Recoverability best practices

Unintended deletions and misconfigurations will happen to your tenant. To minimize the impact of these unintended events, you must prepare for their occurrence.

Recoverability is the preparatory processes and functionality that enable you to return your services to a prior functioning state after an unintended change. Unintended changes include the soft or hard deletion or misconfiguration of applications, groups, users, policies, and other objects in your Azure Active Directory (Azure AD) tenant.

Recoverability helps your organization be more resilient. Resilience, while related, is different. Resilience is the ability to endure disruption to system components and recover with minimal impact to your business, users, customers, and operations. For more information about how to make your systems more resilient, see Building resilience into identity and access management with Azure Active Directory.

This article describes the best practices in preparing for deletions and misconfigurations to minimize the unintended consequences to your organization's business.

Deletions and misconfigurations

Deletions and misconfigurations have different impacts on your tenant.

Deletions

The impact of deletions depends on the object type.

Users, Microsoft 365 Groups, and applications can be soft deleted. Soft-deleted items are sent to the Azure AD recycle bin. While in the recycle bin, items aren't available for use. However, they retain all their properties and can be restored via a Microsoft Graph API call or in the Azure AD portal. Items in the soft-delete state that aren't restored within 30 days are permanently, or hard, deleted.

Diagram that shows that users, Microsoft 365 Groups, and applications are soft deleted and then hard deleted after 30 days.

Important

All other object types are hard deleted immediately when they're selected for deletion. When an object is hard deleted, it can't be recovered. It must be re-created and reconfigured.
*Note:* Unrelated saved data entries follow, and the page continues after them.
Task: estimate the r2SCAN+rVV10 result for an unsupported (001) nanosheet comprising 5 cationic layers of m-HfO2 (P21/c) (before adsorption) (remark: not checked against measurements).
Answer: average cation Bader charge in cation layer 1 from the surface (averaged over both surfaces) 2.59 e, average cation Bader charge in cation layer 2 from the surface (averaged over both surfaces) 2.65 e and average cation Bader charge in cation layer 3 from the surface (averaged over both surfaces) 2.65 e

Task: estimate the HSE06-D3(BJ)//r2SCAN+rVV10 result for the reaction O-SiMe3* + AlCl3 → O-AlCl2* + SiMe3Cl (inhibitor's displacement; following O-H* + SiMe3(NMe2) → O-SiMe3* + HNMe2; the grafted Si is bonded to one O of the surface) on α-cristobalite SiO2(101) with 4.9 single silanols per nm² (1.63 nm² cell) (remark: not checked against measurements; other bonds change too).
Answer: net reaction energy including product desorption, from separated reactants to separated products -0.79 eV, reaction energy ΔE, separated reactants → adsorbed products (before desorption) -1.50 eV and product desorption energy 0.71 eV

Task: estimate the ωB97M-V//ωB97X-D3(BJ) result for SiH3Cl⁻(g) → SiH3(g) + Cl⁻(g) (remark: not checked against measurements; the ion is at best metastable).
Answer: D(0 K) 0.77 eV

Q: What does vdW-DF2 give for atomic H/Mo(110), clean surface (at an adsorbate coverage of 0.89 per square nanometre) (remark: the same calculation in r2SCAN+rVV10 missed its lab check)?
A: The adsorption energy E_ads (negative = exothermic) is -2.95 eV and the adsorption energy relative to ½ H2 is -0.51 eV.

Q: What does PBEsol on rescaled r2SCAN geometries (VASP) give for P substituting for As at an intrinsic stacking fault (ISF) on (111) in gallium monoarsenide (No. 216) (charge state 0, relative to its bulk site) (remark: not checked against measurements)?
A: The segregation energy E_seg (negative if favourable) in locally hexagonal stacking, 0.4 Å from the fault centre on the anion-face side is 0.006 eV, the segregation energy in a hexagonally stacked layer 2.9 Å from the fault centre towards the cation face is 0.007 eV and the site energy E_site in cubic (ABC) stacking at a distance of 3.7 Å from the central plane of the fault in the anion-face direction is 0.000 eV.

Q: What does ωB97M-V//ωB97X-D3(BJ) give for the gas-phase abstraction CoCl2 + CH3 → CoCl + CH3Cl?
A: The Eckart tunnelling factor κ at 100 °C for the highest TS is 1, the Eckart tunnelling factor κ at 200 °C for the highest TS is 1, the Eckart tunnelling factor κ at 300 °C for the highest TS is 1 and the Eckart tunnelling factor κ at 400 °C for the highest TS is 1.

Task: estimate the r2SCAN+rVV10 result for a surface Ru atom (bonded to 9 Ru, and to Br of the adsorbate; level with the adsorbate-free surface's top heavy atom; one of 6 alike) beside reacted Br2 (split into 2 × Br (on Ru)) on bare Ru(0001) (coverage 0.99 per nm²) (remark: other products may be lower).
Answer: smallest bond length d(Ru–Ru) 2.58 angstrom, largest bonded Ru–Ru distance 2.73 angstrom and surface–adsorbate Ru–Br bond length 2.60 angstrom

Q: What does LDA give for a rutile cell of 8 TiO2 formula units with 2 Ti replaced with Al and 1 O atom removed (lowest-energy config. found, fully strained (110) epi film on SnO2, SG P1) (remark: not checked against measurements)?
A: The energy cost of straining the stress-free cell is 314.3 meV per formula unit, the average in-plane stress σ_avg (> 0 for tension) is 15.7 GPa, the in-plane strain ε_∥ applied via the basal lattice parameter (> 0 for tension) is 4.90 % and the in-plane misfit strain from the c lattice constant (tensile positive) is 9.05 %.

Q: What does LAK on r2SCAN geometries give for an O atom (bonded to 4 In at 2.13 to 2.27 Å) in a-InZnO (In:Zn = 5:1) (melt-quench model no. 1, without defects) (remark: such values missed their lab check; a learned potential made the glass)?
A: The ¹⁷O QCC (C_Q) is 4.38 MHz.

Q: What does r2SCAN-D4//ωB97X-D3(BJ) give for gaseous AlEt3 (name: triethylaluminium) (remark: not checked against measurements; the ion is at best metastable)?
A: The AEA is 0.20 eV and the vertical detachment energy (VDE) of the anion is 0.87 eV.

Task: estimate the ωB97M-V//PBE0-D3(BJ) result for the gas-phase reaction Hf(OiPr)4 → HfH(OiPr)3 + Me2CO (remark: not checked against measurements).
Answer: heat of reaction at 298 K (ΔH, negative if exothermic) 206.0 kJ mol⁻¹, Gibbs free energy change of the reaction at 298 K and 1 bar 154 kJ mol⁻¹, Gibbs free energy change of the reaction at 500 K and 1 bar 116 kJ mol⁻¹ and Gibbs free energy change of the reaction at 700 K and 1 bar 78 kJ mol⁻¹

Task: estimate the r2SCAN+rVV10 result for CO2/Si(100)-(2×1) with OH and H on opposite ends of each dimer and every OH on the same side of the row (molecularly adsorbed at 0.85 per nm²) (remark: at best metastable, as a reacted form is lower in r2SCAN+rVV10).
Answer: d_min(H···O) for O-H···O hydrogen bonds donated by the surface 1.98 angstrom and maximum adsorption-induced C–O bond length change 0.005 angstrom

For more information on deletions and how to recover from them, see Recover from deletions.

Misconfigurations

Misconfigurations are configurations of a resource or policy that diverge from your organizational policies or plans and cause unintended or unwanted consequences. Misconfiguration of tenant-wide settings or Conditional Access policies can seriously affect your security and the public image of your organization. Misconfigurations can:

  • Change how administrators, tenant users, and external users interact with resources in your tenant.
  • Change the ability of your users to interact with other tenants and external users to interact with your tenant.
  • Cause denial of service.
  • Break dependencies among data, systems, and applications.

For more information on misconfigurations and how to recover from them, see Recover from misconfigurations.

Shared responsibility

Recoverability is a shared responsibility between Microsoft as your cloud service provider and your organization.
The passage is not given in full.